[Opening Selected passage section]

If time could find a way to turn around
I would walk along the stars, till I was back at your door
Every word, every word is spoken
but without a sound
And I found out what my heart is for
i never knew why people don understand how im feeling.
complaining and whining and then i came to realise
im actually the one who don understand myself.
living in the past like a sissy poopooji
whining about how much im afraid of being hurt.
its not as if i never tried to move on .
its just that the scars stays on permanent.
i did tried moving on forgettin about wad happened in the past
but what do i get in the end.
a series of dramatic scenarios
i dare not believe i dare not trust
and it makes me more afraid when i yearns for someone
someone to pamper me
someone to shower me with all the attentions that i ever wanted.
i did try but what do i get in the end.
i don blame anyone for anything
or rather good things don happen to me
maybe they do but its only momentary
it jus disappear into thin air way earlier than i can grasps.
i don meant to say the things i said
for im just afraid of hurtin in the long run.
like what everyone says
its better to have shorter pain den have a longer pain.
and like usual i kip tellin everyone and anyone
im not feeling extremely sad neither am i not happy.
it makes me so lifeless.
i wanna laugh scream cry smile
with a reason with a meaning
but somehow i jus don get it anymore.
and it sucks like totally.
-period-
*So much hurt, so much pain
Takes a while to regain
What is lost inside
And I hope that in time
You’ll be out of my mind
I’ll be over you
11:34 PM
Thursday, October 25, 2007

swing a ling a ling swing away my mood swing pls pls pls ):









it gets so scary today when i suddenly feel so lonely.
and i seriously feel that im pretty much messed up.
failure to express myself.
i don even know how im feeling.
for when im not extremely down.im not happy either.
mood swing a ling a ling swing to me
i just wanna go blow sea breeze but i just don have the time to do so.
i just wanna sit down and jus look ahead at the vast sea
but im afraid of being reminded of that faithful day.
*you never know how much it stil hurts thinkin back.
ps. i miss you still.
chacha*
that day came too fast
what were we suppose to do
you said we will brave through it all
one choice torn in two
i know what you were put through
and i thought we had it
we didn't have enough
we can't go back
we'll never go back
it feels the same
but smth is amiss.
just the lil smth that changes everything.
i will never have a complete heart to start with.
till now i still cant forget.



9:29 PM
Tuesday, October 23, 2007

& im goin to be the next ah neh chinese.


seriously its gettin up my nerves when pple come asking me if im a chinese.
and then asked am i really a chinese when im simply a true blue chinese.
okay yes,i admit im dark as in im tanned.

[Closing Selected passage section]

**Task description:**
Using the text on mood swings, give short replies to these:
(a) According to the line starting "its better to have", what is shorter pain better than?
(b) What does the writer want to look ahead at while sitting down?
(c) What do people ask that gets on the writer's nerves?

[Opening Data section]

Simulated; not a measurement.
{"formula": "Y3Fe2Si4", "space_group": "C2/m", "property": "orbital make-up of the electronic states", "method": {"name": "r²SCAN, with Löwdin's projections of the states", "program": "our DFT code", "known_error": "In our tests on 61 crystals, our DFT code and VASP agreed within 0.05 eV on a centre and 1 point on a share nine times in ten, but another choice of orbitals often changes a share by 10 to 60% of itself, and typically moves a centre by 0.1 eV, or by 0.3 for an early metal's d and 0.7 for a metal's p."}, "notes": ["Our DFT code projects the states on free atoms' orbitals, made orthogonal by Löwdin's method, and our own script averages over energy, so counts and shares are approximate.", "A shell's centre is the mean energy of the middle 80% of its filled states, over all its element's atoms, and its marks are the means around their 10% and 90% points. Its count includes its share of the bonds, so a formally empty shell has one too.", "Energies are from the Fermi level, and states are counted down to −12 eV, or −17 for Y 4d and Si 3p. A shell may have gaps between its marks, so its centre is a mean and needn't be a level. Weight in a distant band can pull a mark far out, and the centre too.", "Densities of states are of both spins, and are converged to about 5%, except beside narrow peaks and in dips. Those at the Fermi level are averaged over about 0.1 eV, so beside a steep edge they take in its tail.", "The rest of the states lies in shells that aren't named, such as most elements' outer s, or in no orbital, as between the atoms. Most metals' empty p shells aren't projected on, so their neighbours' counts and shares take in part of that weight.", "The d shell of Y is wide enough to take in part of the neighbours' states, so its weight in the filled states and at the Fermi level can be too high.", "The remaining notes are on the crystal's structure and ground state.", "r²SCAN puts the magnetic metals Cr, Fe and Co too low in energy beside many of their compounds, so one that has been made can seem unstable, most of all where that element is among its competing phases.", "r²SCAN can give a metal moments that are too large, or that the real one lacks, and can choose the wrong order."], "caution": "The crystal's structure or ground state is in some doubt; see the notes after the results.", "structure": {"cell": {"a": 10.547, "b": 4.089, "c": 7.991, "beta": 107.6}, "sites": [["Y", "2a", 0, 0, 0], ["Y", "4i", 0.3783, 0, 0.3079], ["Fe", "4i", 0.3159, 0, 0.6491], ["Si", "4i", 0.1055, 0, 0.4095], ["Si", "4i", 0.2809, 0, 0.9252]], "relaxed_in": "r²SCAN", "starting_structure": "a calculated one from the Alexandria database"}, "values": {"filled_shells": {"Y 4d": {"electrons_per_atom": 2.2, "centre_eV": -2.61, "lower_mark_eV": -7.6, "upper_mark_eV": -0.5}, "Fe 3d": {"electrons_per_atom": 6.9, "centre_eV": -2.32, "lower_mark_eV": -3.9, "upper_mark_eV": -0.6}, "Si 3p": {"electrons_per_atom": 3.0, "centre_eV": -3.08, "lower_mark_eV": -5.8, "upper_mark_eV": -1.2}}, "states_at_the_fermi_level_per_eV_per_atom": 0.38, "mean_states_per_eV_per_atom_in_ranges_from_the_fermi_level": {"−1.5 to 0 eV": 0.66, "−0.3 to 0 eV": 0.4, "0 to 0.3 eV": 0.58, "0 to 1.5 eV": 0.54}, "shares_at_the_fermi_level_percent": {"Fe 3d": 39, "Y 4d": 37, "Si 3p": 15, "the rest": 9}, "states_at_the_fermi_level_per_eV_per_atom_of_its_element": {"Y 4d": 0.42, "Fe 3d": 0.66, "Si 3p": 0.13}}, "ground_state": {"method": "r²SCAN", "program": "our DFT code", "energy_above_hull_meV_per_atom": 66, "magnetic_order": "antiferromagnetic"}, "notes_on_the_results": {"notes": ["Within 1.5 eV of the Fermi level the density of states, per eV and atom and averaged over about 0.1 eV, is highest (0.86) at the lower end of that range. Within 1.5 eV of the Fermi level it is lowest (0.35) at −0.05 eV.", "The remaining notes are on the crystal's structure and ground state.", "In its magnetic order, a distortion shifts atoms by up to 0.03 Å, which is averaged out in the structure that is given."]}, "run_times": {"this_property": ["Our DFT code, r²SCAN single point with density of states (18 atoms, 175 k-points, 1,053-point k-mesh for the density of states, spin-polarised): 4.5 min on 16 vCPUs (AMD EPYC)."]}}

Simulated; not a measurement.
{"series": "Exchange of OEt in Hf(OEt)4 with a co-reactant, in the gas", "what_changes": "the co-reactant", "about": "These values are gathered from the members' own records, and the series may have further members that aren't given here. A pair of members is compared in the methods that have both. The methods disagree on it if two put it in opposite orders, each by more than any stated margin, and it's otherwise too close to tell if one is within that margin. Signs are counted likewise. A percentage is null where the mean size is within the margin. Agreement between methods doesn't show that they're right.", "quantities": [{"quantity": "the reaction's enthalpy at 298 K, in kJ/mol", "methods_and_checks": ["Single points, in Gaussian bases, on PBE0-D3(BJ) structures, with shared vibrational and spin–orbit terms. CCSD(T) is in a triple-zeta basis, with MP2's correction to quadruple zeta. A member may never have been made. The check that follows covers only the members that are marked as within it. On 30 measured exchange enthalpies (nearly all the mean, per ligand, of replacing all of a centre's halides, methyls or hydrides with HF or water), ωB97M-V is off by a mean of 5 kJ/mol (11%), and passes the marks that were set beforehand."], "members": [{"member": "HF, which leaves F on the centre and gives H–OEt", "ωB97M-V": -47.9, "PBE0-D3(BJ)": -46.6, "r²SCAN-D4": -50.6, "ωB97M(2)": -44.2, "CCSD(T)": -42.4}, {"member": "NH3, which leaves NH2 on the centre and gives H–OEt", "ωB97M-V": 71.9, "PBE0-D3(BJ)": 71.2, "r²SCAN-D4": 73.8, "ωB97M(2)": 74.4, "CCSD(T)": 79.2}, {"member": "H2O, which leaves OH on the centre and gives H–OEt", "ωB97M-V": 8.6, "PBE0-D3(BJ)": 10.1, "r²SCAN-D4": 9.4, "ωB97M(2)": 11.8, "CCSD(T)": 13.5}, {"member": "H2S, which leaves SH on the centre and gives H–OEt", "ωB97M-V": 34.1, "PBE0-D3(BJ)": 27.1, "r²SCAN-D4": 31.9, "ωB97M(2)": 33.2, "CCSD(T)": 39.4}], "agreement": {"margin": 4.0, "all methods": {"on_each_member's_sign": {"agree": 4, "disagree": 0}, "on_each_pair's_order": {"agree": 6, "disagree": 0}}, "PBE0-D3(BJ) against ωB97M-V": {"on_each_member's_sign": {"agree": 4, "disagree": 0}, "on_each_pair's_order": {"agree": 6, "disagree": 0}, "mean_difference": -1.23, "mean_absolute_difference_as_percent_of_the_mean_size": 6.5, "mean_absolute_difference_in_changes_between_members_as_percent_of_their_mean_size": 7.1}, "r²SCAN-D4 against ωB97M-V": {"on_each_member's_sign": {"agree": 4, "disagree": 0}, "on_each_pair's_order": {"agree": 6, "disagree": 0}, "mean_difference": -0.55, "mean_absolute_difference_as_percent_of_the_mean_size": 4.7, "mean_absolute_difference_in_changes_between_members_as_percent_of_their_mean_size": 4.4}, "ωB97M(2) against ωB97M-V": {"on_each_member's_sign": {"agree": 4, "disagree": 0}, "on_each_pair's_order": {"agree": 6, "disagree": 0}, "mean_difference": 2.12, "mean_absolute_difference_as_percent_of_the_mean_size": 6.3, "mean_absolute_difference_in_changes_between_members_as_percent_of_their_mean_size": 3.8}, "CCSD(T) against ωB97M-V": {"on_each_member's_sign": {"agree": 4, "disagree": 0}, "on_each_pair's_order": {"agree": 6, "disagree": 0}, "mean_difference": 5.75, "mean_absolute_difference_as_percent_of_the_mean_size": 14.2, "mean_absolute_difference_in_changes_between_members_as_percent_of_their_mean_size": 1.9}}}, {"quantity": "the saddle point's enthalpy over the separate reactants at 298 K, in kJ/mol", "methods_and_checks": ["Single points, in Gaussian bases, on PBE0-D3(BJ) structures, with shared vibrational and spin–orbit terms. CCSD(T) is in a triple-zeta basis, with MP2's correction to quadruple zeta. A member may never have been made. The check that follows covers only the members that are marked as within it. A check on 9 measured activation energies (of β-hydride elimination from alkyls of B, Al and Ga, and of the decay of SiH4, Si2H6 and GeH4) missed its marks, as only 5 gave a saddle in PBE0. With ωB97M-V added for such saddles, 9 of the same cases give one, and ωB97M-V is off by a mean of 10 kJ/mol (6.3%), and most on Si2H6, whose saddle lies under its products. Its changes between like molecules are 83% off, and too few are clear for a verdict. Any complex of the two reactants isn't calculated here. Where a Lewis acid meets a base such as NH3 or H2O, the barrier from their complex can be higher by 100 kJ/mol or more."], "members": [{"member": "HF, which leaves F on the centre and gives H–OEt", "note": "The saddle lies below the separate reactants, which first bind to each other.", "ωB97M-V": -44.9, "PBE0-D3(BJ)": -44.5, "r²SCAN-D4": -53.3, "ωB97M(2)": -41.8, "CCSD(T)": -40.0}, {"member": "NH3, which leaves NH2 on the centre and gives H–OEt", "note": "In enthalpy the saddle lies below the separate products, so parting those takes more than this barrier.", "ωB97M-V": 35.8, "PBE0-D3(BJ)": 34.4, "r²SCAN-D4": 32.6, "ωB97M(2)": 37.9, "CCSD(T)": 40.5}, {"member": "H2O, which leaves OH on the centre and gives H–OEt", "note": "The saddle lies below the separate reactants, which first bind to each other. In enthalpy the saddle lies below the separate products, so parting those takes more than this barrier.", "ωB97M-V": -14.1, "PBE0-D3(BJ)": -14.8, "r²SCAN-D4": -21.6, "ωB97M(2)": -11.6, "CCSD(T)": -9.9}, {"member": "H2S, which leaves SH on the centre and gives H–OEt", "note": "In enthalpy the saddle lies below the separate products, so parting those takes more than this barrier.", "ωB97M-V": 10.2, "PBE0-D3(BJ)": -1.3, "r²SCAN-D4": -4.4, "ωB97M(2)": 9.7, "CCSD(T)": 12.9}], "agreement": {"margin": 4.0, "all methods": {"on_each_member's_sign": {"agree": 3, "disagree": 1}, "on_each_pair's_order": {"agree": 6, "disagree": 0}}, "PBE0-D3(BJ) against ωB97M-V": {"on_each_member's_sign": {"agree": 3, "disagree": 0, "too_close_to_tell": 1}, "on_each_pair's_order": {"agree": 6, "disagree": 0}, "mean_difference": -3.3, "mean_absolute_difference_as_percent_of_the_mean_size": 13.3, "mean_absolute_difference_in_changes_between_members_as_percent_of_their_mean_size": 13.7}, "r²SCAN-D4 against ωB97M-V": {"on_each_member's_sign": {"agree": 3, "disagree": 1}, "on_each_pair's_order": {"agree": 6, "disagree": 0}, "mean_difference": -8.42, "mean_absolute_difference_as_percent_of_the_mean_size": 32.1, "mean_absolute_difference_in_changes_between_members_as_percent_of_their_mean_size": 13.2}, "ωB97M(2) against ωB97M-V": {"on_each_member's_sign": {"agree": 4, "disagree": 0}, "on_each_pair's_order": {"agree": 6, "disagree": 0}, "mean_difference": 1.8, "mean_absolute_difference_as_percent_of_the_mean_size": 7.8, "mean_absolute_difference_in_changes_between_members_as_percent_of_their_mean_size": 4.2}, "CCSD(T) against ωB97M-V": {"on_each_member's_sign": {"agree": 4, "disagree": 0}, "on_each_pair's_order": {"agree": 6, "disagree": 0}, "mean_difference": 4.12, "mean_absolute_difference_as_percent_of_the_mean_size": 15.7, "mean_absolute_difference_in_changes_between_members_as_percent_of_their_mean_size": 2.7}}}]}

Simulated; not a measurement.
{"formula": "RbLiMnCl4", "space_group": "P2_1/m", "property": "orbital make-up of the electronic states", "method": {"name": "r²SCAN+U+rVV10 (U = 1.7 eV on Mn), with Löwdin's projections of the states", "program": "our DFT code", "known_error": "In our tests on eleven compounds of Cr to Ni, VASP's U, which acts on other orbitals than our DFT code's, gave the d states 1 to 9 points more of the valence edge, in one made the lowest empty state another band's, and moved the d states' centre up by up to 0.4 eV and the anion's p down by up to 0.6 in the five where those were compared, while another choice of orbitals often changes a share by 10 to 60% of itself."}, "notes": ["Our DFT code projects the states on free atoms' orbitals, made orthogonal by Löwdin's method, and our own script averages over energy, so counts and shares are approximate.", "A shell's centre is the mean energy of the middle 80% of its filled states, over all its element's atoms, and its marks are the means around their 10% and 90% points. Its count includes its share of the bonds, so a formally empty shell has one too.", "Energies are from the valence-band top, and states are counted down to −12 eV, or −17 for Rb 4p and Cl 3p. A shell may have gaps between its marks, so its centre is a mean and needn't be a level. Weight in a distant band can pull a mark far out, and the centre too.", "The U lowers the filled states of the shell that it acts on and raises the empty ones, so these figures depend on its size.", "The shares of the highest filled and the lowest empty state are means over any states that are degenerate with them. Those within 0.3 eV can differ, since a flatter band nearby can outweigh that state.", "The rest of the states lies in shells that aren't named, such as most elements' outer s, or in no orbital, as between the atoms. Most metals' empty p shells aren't projected on, so their neighbours' counts and shares take in part of that weight.", "These states are calculated without spin–orbit coupling, which would split Rb 4p.", "The remaining notes are on the crystal's structure and ground state.", "In our tests on five chlorides and bromides, the gap in r²SCAN with a U was up to 1.5 eV too narrow.", "r²SCAN+U+rVV10 can choose the wrong magnetic order, or give one to a crystal that really has none."], "caution": "The crystal's structure or ground state is in some doubt; see the notes after the results.", "structure": {"cell": {"a": 6.242, "b": 6.744, "c": 8.171, "beta": 98.8}, "sites": [["Rb", "2e", 0.2093, 0.25, 0.0623], ["Li", "2e", 0.3569, 0.25, 0.6728], ["Mn", "2e", 0.8336, 0.25, 0.5575], ["Cl", "2e", 0.4627, 0.25, 0.4225], ["Cl", "2e", 0.6767, 0.25, 0.8508], ["Cl", "4f", 0.0981, -0.0009, 0.6975]], "relaxed_in": "r²SCAN+U+rVV10 (U = 1.7 eV on Mn)", "starting_structure": "a calculated one from the Alexandria database"}, "values": {"filled_shells": {"Rb 4p": {"electrons_per_atom": 6.0, "centre_eV": -9.02, "lower_mark_eV": -9.1, "upper_mark_eV": -9.0}, "Mn 3d": {"electrons_per_atom": 5.2, "centre_eV": -2.59, "lower_mark_eV": -3.6, "upper_mark_eV": -0.6}, "Cl 3p": {"electrons_per_atom": 5.7, "centre_eV": -1.74, "lower_mark_eV": -3.3, "upper_mark_eV": -0.6}}, "shares_within_0.3_eV_of_the_valence_band_top_percent": {"Cl 3p": 73, "Mn 3d": 25, "the rest": 2}, "shares_within_0.3_eV_of_the_conduction_band_bottom_percent": {"Mn 3d": 88, "Cl 3p": 3, "the rest": 9}, "shares_of_the_highest_filled_state_percent": {"Cl 3p": 80, "Mn 3d": 19, "the rest": 1}, "shares_of_the_lowest_empty_state_percent": {"Mn 3d": 82, "Cl 3p": 2, "the rest": 16}}, "ground_state": {"method": "r²SCAN+U+rVV10", "program": "our DFT code", "energy_above_hull_meV_per_atom": 82, "magnetic_order": "antiferromagnetic"}, "notes_on_the_results": {"notes": ["The highest energy at which Rb 4p holds most of the states is −8.89 eV, and the next band begins 4.75 eV above that.", "The remaining notes are on the crystal's structure and ground state.", "The crystal's relaxation moved far from the starting structure."]}, "run_times": {"this_property": ["Our DFT code, r²SCAN+U+rVV10 single point with density of states (14 atoms, 48 k-points, 567-point k-mesh for the density of states, spin-polarised): 3.6 min on 16 vCPUs (Intel Xeon)."]}}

[Closing Data section]

**Reply:**
(a) A longer pain.
(b) The vast sea.
(c) Whether the writer is Chinese.